School Library Journal
Gr 6-10-Sara Moone, 15, has found a perfect way to disconnect herself from anyone or anything that threatens to penetrate her prickly armor-she stores her feelings in a computer. Her latest foster home is with the Huddlestons on their Ontario farm. Ma is a nonstop talker and her husband is laconic. Sara soon treats her four-year-old foster brother, Josh, to the cruel pinching game referred to in the title. But slowly her icy defenses thaw, and she begins to let her new family, her social worker, and a local young man into her world. She must deal simultaneously with her other foster brother, Nick, who is eager to be rid of her, and with the arrival of a woman who claims to be her birth mother.
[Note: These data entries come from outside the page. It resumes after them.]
Calculated properties

## SrAuGa3 (Cmcm)
DFT-r2SCAN results
shear modulus: 30.7 GPa
Young's modulus: 80.1 GPa
Poisson ratio: 0.31
density: 7.79 g/cm³
hydrostatic bulk modulus: 68.3 GPa
universal anisotropy index: 0.61

## Ni5GaP (P4/mmm)
DFT-r2SCAN results
shear modulus: 99.4 GPa
Young's modulus: 257 GPa
Poisson ratio: 0.29
density: 8.31 g/cm³
hydrostatic bulk modulus: 207 GPa
universal anisotropy index: 0.16

## AgInTiS<sub>3</sub> (Cmcm)
DFT-r2SCAN results
shear modulus: 26.0 GPa
Young's modulus: 67.8 GPa
Poisson ratio: 0.30
density: 4.70 g/cm³
hydrostatic bulk modulus: 54.2 GPa
universal anisotropy index: 0.94

## Hf<sub>4</sub>GaSnN<sub>2</sub> (P-6m2)
DFT-r2SCAN results
shear modulus: 97.3 GPa
Young's modulus: 244 GPa
Poisson ratio: 0.26
density: 12.1 g/cm³
hydrostatic bulk modulus: 166 GPa
universal anisotropy index: 0.12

Within DFT-LDA, cubic ZrGa<sub>7</sub> [No. 225] (remark: doubtful) is found to have a density of states N(E) averaged over approximately E<sub>F</sub> ± 0.2 eV of 0.485 states/eV per atom.
Within mBEEF, tetragonal Sr<sub>2</sub>Li<sub>3</sub>Al<sub>4</sub>Si [No. 115] is found to have a density of states N(E) averaged over approximately E<sub>F</sub> ± 0.2 eV of 0.377 states/eV per atom.
cubic MnFe<sub>2</sub>Si [No. 225] (+1.5% strain along the [001] axis, no transverse cell relaxation) was studied in MS0, where its density of states N(E) averaged over approximately E<sub>F</sub> ± 0.2 eV equals 0.404 states/eV per atom, its Fermi velocity averaged over the Fermi surface equals 2.001 10⁵ m/s, its spin polarisation in the vicinity of the Fermi level equals 100 %, its maximum site-projected spin moment equals 2.532 Bohr magnetons, its strain energy E<sub>s</sub> equals -18.83 meV/atom and its uniaxial tensile stress (negative in compression) equals -2.685 GPa.
Within vdW-DF3-opt2, tetragonal Ba<sub>2</sub>Sc<sub>2</sub>P<sub>2</sub>N [No. 139] is found to have a density of states N(E) averaged over approximately E<sub>F</sub> ± 0.2 eV of 0.483 states/eV per atom.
Computed values

formula  symmetry  case  measured  method  atomic volume [Å^3/atom]
ZnCu2I2Cl2  Cmm2  -  -  r2SCAN+SOC  26
In2O3  P63/mmc  at 4 GPa  In2O3 (R-3c) at ambient pressure: volume = 12.61 Å³/atom (diffraction)  SevenNet-l3i5 (machine-learned potential)  14
ZnPd2V  Fmmm  -  -  DFT (r2SCAN)  14
BiLi4RbCsSb  Pmm2  -  -  hybrid DFT (HSE06)  32
BiCu2LiS4  I-42m  -1.5% biaxial strain in the (001) plane  -  DFT (r2SCAN)  21
ZnPd6Hf  P4/mmm  -  -  DFT (r2SCAN)  15
PtCo2Ti3Ge3  R32  -  -  PET-OMat-S (machine-learned potential)  14
HfTa2N  P4/nmm  -  -  MACE-MPA-0 (machine-learned potential)  15
AgBaO2  P4/mmm  -  -  MACE-MPA-0 (machine-learned potential)  18
Lu2YF3Br6  C2/m  -  -  optB88-vdW  28
Pt2FeMn  I-4m2  -  -  hybrid DFT (HSE06)  15
SnBaLi2O4  I-42m  -  -  MACE-MPA-0+D3(BJ) (machine-learned potential)  14
K2BaSnI6  R3  +1.6% uniaxial strain along [11-20]  -  DFT (PBEsol)  47
PbZn4SeTe4  R3m  -  -  DFT (r2SCAN)  30
Ba2GeO4  I4/mmm  -  -  DFT (r2SCAN)  15
CuNb4  Fmmm  -  -  r2SCAN+rVV10  17
WNbSi2C4  P3m1  -  -  PET-OMAD-S (machine-learned potential)  12
Hg5Se4Te  R3m  -2.4% uniaxial strain along [0001]  -  DFT (r2SCAN)  30
AuNiMg2  Fm-3m  -  -  vdW-DF2  17
Zn2SnTl2Te4  C2/m  -  -  DFT (LDA)  29
In2Ni  Fm-3m  +1% biaxial strain in the (001) plane  -  DFT (PBEsol)  19
Cu5Mn  Cmmm  -  -  DFT (PBEsol)  12
SnSr2I6  C2/m  +1.5% biaxial strain in the (001) plane  -  PET-OMat-S+D3(BJ) (machine-learned potential)  44
HgCd2MgTe4  P-42m  -  -  DFT (r2SCAN)  35
Ag2RbKCs2Sb2  Pm  -  -  PET-OMAD-S (machine-learned potential)  38
Ga2ZnPt2  P-3m1  -  -  PET-OMat-S (machine-learned potential)  17
Sn2CdCaP4  I-4  -  -  DFT (PBEsol)  27
SbAl3As4  P3m1  -  -  hybrid DFT (HSE06)  25
In3GaN2As2  Cm  -0.5% biaxial strain in the (010) plane  -  GAM  21
Al2C  P63/mmc  -  -  r2SCAN+D3(BJ)  13
InBiO3  Cm  -  InBiO3 (Pna21): volume = 13.99 Å³/atom (diffraction)  DFT (r2SCAN)  16
IrKS2  R3m  +1.5% uniaxial strain along [0001]  -  PBEsol+SOC  20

Compound	Case	Method	Remark	Result
hydroxylated α-cristobalite SiO2(101) (single silanols, 4.9 OH/nm²)	Hf atom (in AlCl3HHfO2; bonded to O and 3 Cl, and to O of the surface) of the adsorbed product of the step Al-O-H* + HfCl4 → Al-O-HfCl3* + HCl (earlier: AlMe3 monomer binds at O-H and loses Me as CH4, then H2O replaces the grafted group's Me with OH, releasing CH4 (twice)), coverage 0.61 per nm²	r2SCAN ΔSCF on r2SCAN+rVV10 geometries	not checked against measurements; the product may have lower forms; less sure for a transition metal in a compound	core-level Hf 4f7/2 binding-energy shift (relative to Hf bonded to 4 Cl in gaseous HfCl4) -1.36 eV; initial-state part of the Hf 4f7/2 shift (relative to Hf bonded to 4 Cl in gaseous HfCl4) -0.82 eV; final-state (screening) part of the Hf 4f7/2 shift (relative to Hf bonded to 4 Cl in gaseous HfCl4) -0.54 eV
aminated (001) surface of monoclinic HfO2 with 3.8 bridging NH2 and 3.8 bridging OH groups per nm²	surface Hf atom (bonded to 5 O and N, and to O of the adsorbate; 1.2 Å below the adsorbate-free surface's top heavy atom) beside reacted acetic acid (split into C2H3O2 (on Hf) and H (on N)), coverage 0.95 per nm²	PBEsol ΔSCF on r2SCAN+rVV10 geometries	its lab check passed, but had no case like this; the surface is metastable, as it has a lower form; other products may be lower; less sure for a transition metal in a compound	core-level Hf 4f7/2 binding-energy shift (relative to the substrate's own line) 0.01 eV
Si(100)-(2×1), with one Cl on each dimer atom	Hf atom (bonded to 4 F, and to 2 Cl of the surface) of intact adsorbed HfF4, coverage 0.85 per nm²	PBEsol ΔSCF on r2SCAN+rVV10 geometries	not checked against measurements; at best metastable, as a reacted form is lower; less sure, as electrons probably drifted into a level that the hole pulls down; less sure for a transition metal in a compound	core-level Hf 4f7/2 binding-energy shift (relative to Hf bonded to 4 F in gaseous HfF4) -2.34 eV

DFT results

[HSE06] GaInNAs, (11-20)-oriented film, thickness ≈ 7 Å, indices referred to the ordered cell, Sb substituted for the outermost As: ionization potential = 4.78 eV
[PBE] pyrite-type zinc diselenide(1 1 0) surface, thickness t = 6.6 Å: ionization potential = 5.01 eV
[PBE+D3(BJ)] I-Cu2WS4 (I-42m), sheet, 3 layers: ionization potential = 5.69 eV
[HSE06] HfTiGe2Te8 (Cm), sheet, 2 layers: ionization potential = 5.01 eV
[RPBE] cubic AgNaO(1 1 0) surface (F-43m, #216), thickness t = 5.9 Å: ionization potential = 3.55 eV
[PW91] B4 magnesium monoxide(10-10) surface, thickness t = 14.3 Å: ionization potential = 5.47 eV [experiment: MgO (Fm-3m): ionisation energy 6.7 eV (MIES)]
[LDA] beta-trigermanium tetranitride(0001) surface, thickness t = 4.6 Å: ionization potential = 6.34 eV
[PBE0@PBE] tetragonal ordered Ca2Si0.5Ge0.5(1 0 1) surface (P4/mmm, #123), thickness t = 12.3 Å: ionization potential = 3.44 eV
[r²SCAN] SnSSe, neutral Sn-site vacancy (V_Sn) (next to 2 S and 4 Se) in a sheet, calculated in a cell of 27 atoms (remark: doubtful): ionization potential = 6.11 eV
[HSE06@PBE] rhombohedral ordered ZnS0.5Se0.5(11-20) surface (R3m, #160), thickness t = 5.8 Å: ionization potential = 6.55 eV
[LDA] lonsdaleite-type elemental tin(0001) surface, 7.6-Å-thick slab passivated with hydrogen: ionization potential = 4.68 eV
[PBE+D4] rhombohedral KO3Br(11-20) surface (R3m, #160), thickness t = 11.8 Å: ionization potential = 6.45 eV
| Formula | Case | Method | Remark | Shortest bond from adsorbate Mo to surface Mo [Å] | Shortest bond from adsorbate Cl to surface Mo [Å] | Shortest bond from adsorbate O to surface Mo [Å] | Longest Mo-Cl bond length within the adsorbate [Å] | Mo-O bond length within the adsorbate [Å] |
|---|---|---|---|---|---|---|---|---|
| MoOCl4 adsorbed on Mo(110) precovered with 10.7 NH per nm² | 1.12 nm² cell | rev-vdW-DF2 | the layer rearranges into a higher form than its reference, and a lower one may exist | 2.95 | 2.54 | 2.06 | 2.53 | 2.09 |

Simulation summary

ordered In$_{0.75}$Al$_{0.25}$P (#160)
functional: GFN1-xTB (tight binding)
average volume per atom: 25.1 Å³ per atom

KScSn$_{2}$O$_{6}$ (#38)
functional: PBEsol
average volume per atom: 13.3 Å³ per atom

Cd$_{4}$SSe$_{2}$Te (#156)
functional: PBEsol
average volume per atom: 28.7 Å³ per atom

Mg3Zn5O8 (Pm), Pm order with 54% unlike pairs
functional: optB88-vdW
average volume per atom: 12.2 Å³ per atom

In$_{3}$Ga$_{3}$N$_{4}$As$_{2}$ (#156), +0.75% uniaxial strain along [0001]
functional: PBEsol
average volume per atom: 16.9 Å³ per atom

SnSi$_{5}$ (#156), +1.2% biaxial strain in the (0001) plane
functional: r2SCAN
average volume per atom: 22.7 Å³ per atom

ordered Ge$_{0.2}$Si$_{0.8}$C (#82)
functional: PBEsol
average volume per atom: 10.6 Å³ per atom

MgGeO2 (P4mm), at 3 GPa
functional: rev-vdW-DF2
average volume per atom: 13.7 Å³ per atom

tantalum arsenide (TaAs) (#109), -0.75% biaxial strain in the (001) plane
functional: LDA
average volume per atom: 16.6 Å³ per atom

enargite Cu$_{3}$AsS$_{4}$, +0.75% biaxial strain in the (001) plane
functional: vdW-DF2
average volume per atom: 21.3 Å³ per atom
experimental value: unstrained Cu3AsS4 (Pmn21): volume 18.37 Å³/atom (diffraction)

Cu2TaNbO6 (R3), at 6 GPa
functional: PBE
average volume per atom: 11.0 Å³ per atom

K$_{2}$TaNbO$_{6}$ (#38)
functional: PBEsol
average volume per atom: 12.7 Å³ per atom

Ga4Al2P3As3 (P3m1), -1% uniaxial strain along [11-20]
functional: GFN1-xTB (tight binding)
average volume per atom: 22.5 Å³ per atom

NbMo3S8 (P-6m2)
functional: GFN1-xTB (tight binding)
remark: doubtful: it relaxed to a cell whose proportions differ from the given one's by over 8%
average volume per atom: 17.4 Å³ per atom

AgIn (#221)
functional: r2SCAN
average volume per atom: 20.8 Å³ per atom

Cs$_{4}$TiSnCl$_{12}$ (#123)
functional: LDA
average volume per atom: 27.3 Å³ per atom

Computed values

Within PET-MAD-S 1.6+D3(BJ) (machine-learned potential), KCuH2 in I-42d (remark: without LO-TO splitting) is found to have an ω_max(Γ) of 1705 cm⁻¹.
GeMnRhRu in F-43m, cubic was studied in HSE12 (remark: without LO-TO splitting), where its ω_max(Γ) equals 270 cm⁻¹.
alpha-silver gallium oxide (uniaxial strain ε = +1% along [11-20]) was studied in PET-OMAD-S (machine-learned potential) (remark: without LO-TO splitting), where its ω_max(Γ) equals 638 cm⁻¹. In experiments on unstrained AgGaO2 (3-layer polytype, R-3m), the highest zone-centre phonon is 674 cm⁻¹ (powder, Raman).
Nb4B2SnTe in P-6m2 (+2.4% uniaxial strain along [11-20], other dimensions held) was studied in r2SCAN meta-GGA (remark: without LO-TO splitting), where its ω_max(Γ) equals 611 cm⁻¹.
VNi in P21/m (-0.8% uniaxial strain along [010]) was studied in HSE06 hybrid DFT (remark: without LO-TO splitting), where its ω_max(Γ) equals 315 cm⁻¹.
Within HSE06 hybrid DFT, Cl2FRb in P4/mmm, tetragonal (remark: without LO-TO splitting) is found to have an ω_max(Γ) of 497 cm⁻¹.
CdCuGe2P4 in I-4 was studied in PET-OMat-S (machine-learned potential) (remark: without LO-TO splitting), where its ω_max(Γ) equals 354 cm⁻¹.
Within DFT (PBEsol), AlCaIr2Ta in I-4m2, tetragonal (remark: without LO-TO splitting) is found to have an ω_max(Γ) of 329 cm⁻¹.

Compound	Symmetry	Functional	Result
MgZn2-type Re2Tb	-	r2SCAN meta-GGA	width of the hyperbolic range of photon energy 0.00 eV; chroma C* 5; lightness L* 82; redness a* 0.00; yellowness b* 5; least plasma energy over polarisations 3.81 eV
CaB2C14(0 1 0) slab	Cmm2, #35	r2SCAN meta-GGA	ionization energy 1.89 eV
Cu3K3SeS2	Cmcm, #63	r²SCAN+rVV10	formation energy -0.83 eV per atom
Ga2InN3	Cmc2_1, #36	r2SCAN meta-GGA	volume 12.7 Å³ per atom
AuGe2	Pbca	optB86b-vdW	density 9.58 g/cm³; energy above competing phases 36 meV/atom; states at Fermi level 0.37 per eV per atom
ZnMg2P2	P3m1, #156	r2SCAN meta-GGA	hydrostatic piezoelectric coefficient 9.4 pC/N; least principal strain coefficient in a field along the polar axis -7.6 pC/N; largest piezoelectric shear coefficient 31.4 pC/N; largest coupling of a shear thickness vibration 12.0 %
Ge2AsTe2	R3m, #160	HSE06 hybrid DFT	computed band gap 0.33 eV
GaAl3P4	P3m1	r²SCAN+rVV10	formation energy -0.67 eV per atom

Computed values

Within hybrid DFT (HSE06), Sc₂Sn₃Se₃Te₃ (C2/m) (remark: doubtful: the gap is so narrow that the bands may be crossed or inverted) is found to have a computed band gap of 0.13 eV.

Within HSE06+D3, Sn₆H₁₆O₄P₂ (P-1) ((100) plane strained biaxially by +0.75%) is found to have a computed band gap of 3.59 eV.

Within DFT (PBEsol), Nb₂TiZr₃Ge₄ (Amm2) (under +2.25% shear between [001] and [010]) is found to have a computed band gap of 0.00 eV.

LiFe2B2 (I4/mmm) (on the lattice of MgFe2B2) was studied in DFT (LDA), where its computed band gap equals 0.00 eV.

Ta2Zr2S6TeSe (Cm) was studied in hybrid DFT (HSE06), where its computed band gap equals 0.00 eV.

ZrO2 (P42/nmc) was studied in DFT (PBEsol), where its computed band gap equals 4.00 eV. Experimentally, it has a band gap of 5.8 eV (tetragonal).

Within hybrid DFT (HSE06), SiGe₅ (P2₁/m) is found to have a computed band gap of 0.91 eV.

Within DFT (PBEsol), Mg2Zn3S5 (Imm2) (+1% uniaxial strain along [010]) is found to have a computed band gap of 2.41 eV.

Within DFT (PBEsol), Nb2GaC (R3m) is found to have a computed band gap of 0.00 eV.

GaInAg₂Au₈ (C2/m) (Immm ordering) was studied in hybrid DFT (HSE06), where its computed band gap equals 0.00 eV.

Cu₃CdPd (C2/c) was studied in HSE12, where its computed band gap equals 0.00 eV.

scheelite WSrO₄ (under +1.5% shear between [001] and [100]) was studied in DFT (r2SCAN), where its computed band gap equals 4.84 eV.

YAuGe(11-20) slab (space group #186), 8.8 Å film | PBEsol | electron work function 3.92 eV
delta-WN (space group P-6m2), (11-20) surface, 8.5 Å film | PBE | electron work function 4.21 eV [experimental value: WN (phase not stated): work function = 5 eV (capacitor top electrode material)]
TaAl (space group P-6m2), (11-20) surface, 4.4 Å film | PBE | electron work function 3.86 eV
TaNbN2(11-20) slab (space group #187), 5.9 Å film | LDA | electron work function 4.04 eV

Simulation summary

DFT-r2SCAN run on monoclinic Nb3NiSi3 [C2/m], (113) surface, spin-unpolarized finished: work function = 4.64 eV
DFT-r2SCAN run on cubic Nb3Mo [Pm-3n], (310) surface finished: work function = 3.97 eV
DFT-r2SCAN run on rhombohedral Sr2Pt3 [R-3m], (0001) surface finished: work function = 2.13 eV
RPBE run on trigonal PdAuIn2 [P-3m1], (02-21) surface finished: work function = 3.96 eV
DFT-PBEsol run on anti-CdI2-type Ti2O, (01-11) surface finished: work function = 3.56 eV
DFT-r2SCAN run on orthorhombic Lu3Si4 [Immm], (114) surface finished: work function = 3.87 eV
r2SCAN+rVV10 run on hexagonal Ta2Cr3Si [P6_3/mmc], (21-30) surface, spin-unpolarized finished: work function = 4.15 eV
DFT-r2SCAN run on tetragonal CaNiBN [P4/nmm], (001) surface, spin-unpolarized finished: work function = 1.74 eV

OH/NH-covered β-Si3N4(0001), with 6.0 OH nm⁻² and 6.0 NH nm⁻², reaction O-H* + Ru(EtCp)2 → O-Ru(EtCp)* + EtCpH (Ru(EtCp)2 = bis(ethylcyclopentadienyl)ruthenium) at a full inhibitor layer of (dimethylamino)trimethylsilane (bound by SiMe3(NMe2) + H* → SiC3H9* + C2H7N; 2.0 per nm²), less one molecule per cell,, 1.50 nm² cell, gas at 10 Pa
functional: transition-state theory on HSE06-D3(BJ)//r2SCAN+rVV10
remark: not checked against measurements; from a constrained structure, not a true saddle; the slab has a lower form; with estimated vibrations
log10 of the net rate per site in s⁻¹, ignoring competing reactions (150 °C): -15.9
log10 of the net rate per site in s⁻¹, ignoring competing reactions (250 °C): -11.8
log10 of the net rate per site in s⁻¹, ignoring competing reactions (350 °C): -9.1

methylated amorphous SiO2 (a model of SiOCH), with 2.8 Si-CH3 and 1.4 OH per nm², reaction O-H* + Hf(MeCp)2Me(OMe) → O-Hf(MeCp)2(OMe)* + CH4 (Hf(MeCp)2Me(OMe) = methoxo(methyl)bis(methylcyclopentadienyl)hafnium), 1.45 nm² cell, gas at 10 Pa
functional: transition-state theory on ωB97M-V//r2SCAN+rVV10
remark: r2SCAN+rVV10 missed its lab check on sticking probabilities; one patch of a glass that a learned potential made; the slab may have a lower form; with estimated vibrations
log10 of the net rate per site in s⁻¹, ignoring competing reactions (150 °C): -0.1
log10 of the net rate per site in s⁻¹, ignoring competing reactions (250 °C): -0.7
log10 of the net rate per site in s⁻¹, ignoring competing reactions (350 °C): -1.0
log10 of the net rate per site in s⁻¹, ignoring competing reactions (450 °C): -1.3

bare Ru(0001) surface, reaction RuCpEt(CO)2 → Ru(C5H5)Et(CO)* + CO* (RuCpEt(CO)2 = dicarbonyl(cyclopentadienyl)(ethyl)ruthenium) at a full inhibitor layer of acetylacetone (enol) (bound by Hacac → C5H7O2* + ½ H2; 2.5 per nm²), 1.57 nm² cell, gas at 10 Pa
functional: transition-state theory on rev-vdW-DF2//r2SCAN+rVV10
remark: not checked against measurements; from a constrained structure, not a true saddle; the inhibitors move aside, over an unknown barrier; the product can fall back, so it assumes a further step that takes 1 s; with estimated vibrations
log10 of the net rate per site in s⁻¹, ignoring competing reactions (150 °C): -15.5
log10 of the net rate per site in s⁻¹, ignoring competing reactions (250 °C): -15.3
log10 of the net rate per site in s⁻¹, ignoring competing reactions (350 °C): -15.2

bare W(110) surface, reaction Hf(NMe2)4 → C8H23HfN4* + H* (by C-H scission; Hf(NMe2)4 = tetrakis(dimethylamido)hafnium) at a full inhibitor layer of acetylacetone (enol) (bound by Hacac → C5H7O2* + ½ H2; 2.7 per nm²), 1.48 nm² cell, gas at 10 Pa
functional: transition-state theory on rev-vdW-DF2//r2SCAN+rVV10
remark: not checked against measurements; a product has no bond to the surface, and might desorb; an unconfirmed saddle; assumes that the H is carried off; with estimated vibrations
log10 of the net rate per site in s⁻¹, ignoring competing reactions (150 °C): -19.6
log10 of the net rate per site in s⁻¹, ignoring competing reactions (250 °C): -17.2
log10 of the net rate per site in s⁻¹, ignoring competing reactions (350 °C): -15.5

amorphous Al2O3 with 7.2×10¹⁴ OH/cm², reaction SiMe2(tBu)(NMe2) → SiMe2(tBu)* + NMe2* (SiMe2(tBu)(NMe2) = (tert-butyl)(dimethylamino)dimethylsilane), 1.11 nm² cell, gas at 10 Pa
functional: transition-state theory on rev-vdW-DF2//r2SCAN+rVV10
remark: this method missed its lab check on sticking probabilities; a lower path may exist; one patch of a glass that a learned potential made; other bonds change too; the slab has a lower form; with estimated vibrations
log10 of the net rate per site in s⁻¹, ignoring competing reactions (150 °C): -19.0
log10 of the net rate per site in s⁻¹, ignoring competing reactions (250 °C): -16.2
log10 of the net rate per site in s⁻¹, ignoring competing reactions (350 °C): -14.2
log10 of the net rate per site in s⁻¹, ignoring competing reactions (450 °C): -13.0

First-principles data

- Ru5Rh in C2/m, -2.4% biaxial strain in the (001) plane: r2SCAN (remark: doubtful) strain energy E_s 32.95 meV atom⁻¹
- Mn2CuAu3 in Cmmm, no. 65, +2.4% [001]/[100] shear strain: MACE-MPA-0 (machine-learned potential) (remark: doubtful: it relaxed to a cell whose proportions differ from the given one's by over 8%) strain energy E_s 1.968 meV atom⁻¹, τ 1.609 GPa
- rhombohedral lanthanum aluminate in R-3c, no. 167, +2.4% [1-100]/[11-20] shear strain: CHGNet 0.3.0 (machine-learned potential) strain energy E_s 1.472 meV atom⁻¹, τ 1.913 GPa
- delta′-Ti2N in I41/amd, +2.25% biaxial strain in the (110) plane: PET-OMAD-S (machine-learned potential) strain energy E_s 11.02 meV atom⁻¹, average in-plane normal stress (+ tensile, − compressive) 6.083 GPa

DFT results

DFT-PBE predicts that the Ge5Si (010) surface (space group Imm2, No. 44) (slab thickness 6.1 Å, H-passivated) has a computed minimum direct energy gap of 1.511 eV.
HSE06@PBE predicts that the T2-Al2MgC2 (10-11) surface (film thickness 7.9 Å) has a computed minimum direct energy gap of 2.412 eV.
PBE0@PBE gives the Li4PCl (11-20) surface (space group R-3m, No. 166) (film thickness 6.3 Å) a computed minimum direct energy gap of 2.653 eV.
WC gives the WTiO5 (100) surface (space group Pmn21, No. 31) (film thickness 5.7 Å) a computed minimum direct energy gap of 2.184 eV.
HSE06@PBE predicts that the (11-20) surface of Ag2BrI (space group R3m) (8.9 Å film) has a computed minimum direct energy gap of 2.829 eV.
DFT-HSE06 predicts that the ordered Sn0.5Ge0.5Te (110) surface (space group P4/mmm, No. 123) (film thickness 9.2 Å) (remark: doubtful: the step to a band edge, which was taken from another method's bands, may not hold here) has a computed minimum direct energy gap of 0.298 eV.
HSE06@PBE gives the (11-20) surface of In2AlP2As (space group P3m1) (4.2 Å film) a computed minimum direct energy gap of 2.688 eV.
DFT-PBE predicts that Ca3BN3 (space group P4/mmm, No. 123) has a computed minimum direct energy gap of 0.575 eV.
DFT-PBEsol gives a (0001) film of SiO2 (~7 Å thick, outermost O replaced by S) a computed minimum direct energy gap of 2.702 eV.
rev-vdW-DF2 gives a sheet of beta-GaSe (3 ML) a computed minimum direct energy gap of 1.210 eV. As measured, bulk GaSe (P63/mmc) has a smallest direct gap of 1.97 eV (powder, diffuse reflectance).
SCAN predicts that the Mg2Si (110) surface (space group Fm-3m, No. 225) (film thickness 6.7 Å) (remark: doubtful: the gap is so narrow that the bands may be crossed or inverted) has a computed minimum direct energy gap of 0.106 eV. As measured, bulk Mg2Si (antifluorite, Fm-3m) has a smallest direct gap of 2.27 eV (E0 transition at k = 0, tentative assignment, electroreflectance).
DFT-HSE06 gives the Ge (001) surface (slab thickness 18.7 Å, H-passivated) a computed minimum direct energy gap of 1.166 eV.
{"compound": "orthorhombic LaPtGa", "space_group": "Pnma, No. 62", "system": "no spin", "method": "DFT (r2SCAN)", "bulk modulus B [GPa]": 100}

Simulation summary

formula  case  functional  remark  quadrupole coupling C_Q of ⁷¹Ga [MHz]
InGaZnO4 in the amorphous phase  Ga atom (bonded to 5 O at 1.87 to 2.34 Å), pristine structure from quench run 5  r²SCAN with semicore states  such values missed their lab check; a learned potential made the glass  25.7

DFT results

Q: What does r2SCAN+SOC give for TlSmSe2 in R-3m?
A: The 900 K thermoelectric power (TEP) without doping is 306 uV/K.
Computed values

At the optPBE-vdW level, iron incorporated on the silicon sublattice in CdI2-type silicon disulfide (1 in 9) shows a substitutional energy of 0.54 eV.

A (10-10) film of Sc2InN (about 14 Å thick (on the ordered crystal's own axes)) was studied in HISS, where its electronic density of states near the Fermi level (within about 0.2 eV) equals 0.457 states/eV per atom.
Calculated properties

Si dangling bond back-bonded to two N and one O near the Si4O5N2/Si(001) interface, 1.9 Å into the amorphous Si4O5N2 from interface 1, total charge 0, reaction: Si• + NH3 → Si-NH2 + H | HISS + transition-state theory with a kT/h prefactor (remark: one path at one site in one model; the bonds that change differ from those named; the released atom ends up bonded, not free; not checked against measurements) | log10 k_r (s⁻¹, ZPE-corrected, T = 125 °C) -5.2 | log10 k_r (s⁻¹, ZPE-corrected, T = 400 °C) 2.4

DFT results

Calculations on LiCdBO3 (space group P-6) with r²SCAN, averaged at 300 K yield a ⟨mh*⟩ of 2.18 m_0. Calculations on Rb2Hg3Se4 (space group C222) with r²SCAN+rVV10 yield an atomic volume of 30.1 A^3/atom.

When Nick sets a fire in the barn, Sara's buried memory of a fire is triggered, and something painful inside her is released. Her first-person narrative, with its informal language and strong sense of immediacy, has high YA appeal. The themes of the boundaries of parent-child relationships, loss, and the fragile situations of children who must adapt to abandonment are sensitively explored. Each of the supporting characters emerges distinctly, and the woman who says she's Sara's mother is especially compelling. Reminiscent in power and theme of Betsy Byars's The Pinballs (HarperCollins, 1977), but for an older audience, this novel speaks volumes about the complexity of relationships and human affection.-Carolyn Noah, Central Mass. Regional Library System, Worcester, MA
Excellent insight into the world of a foster child!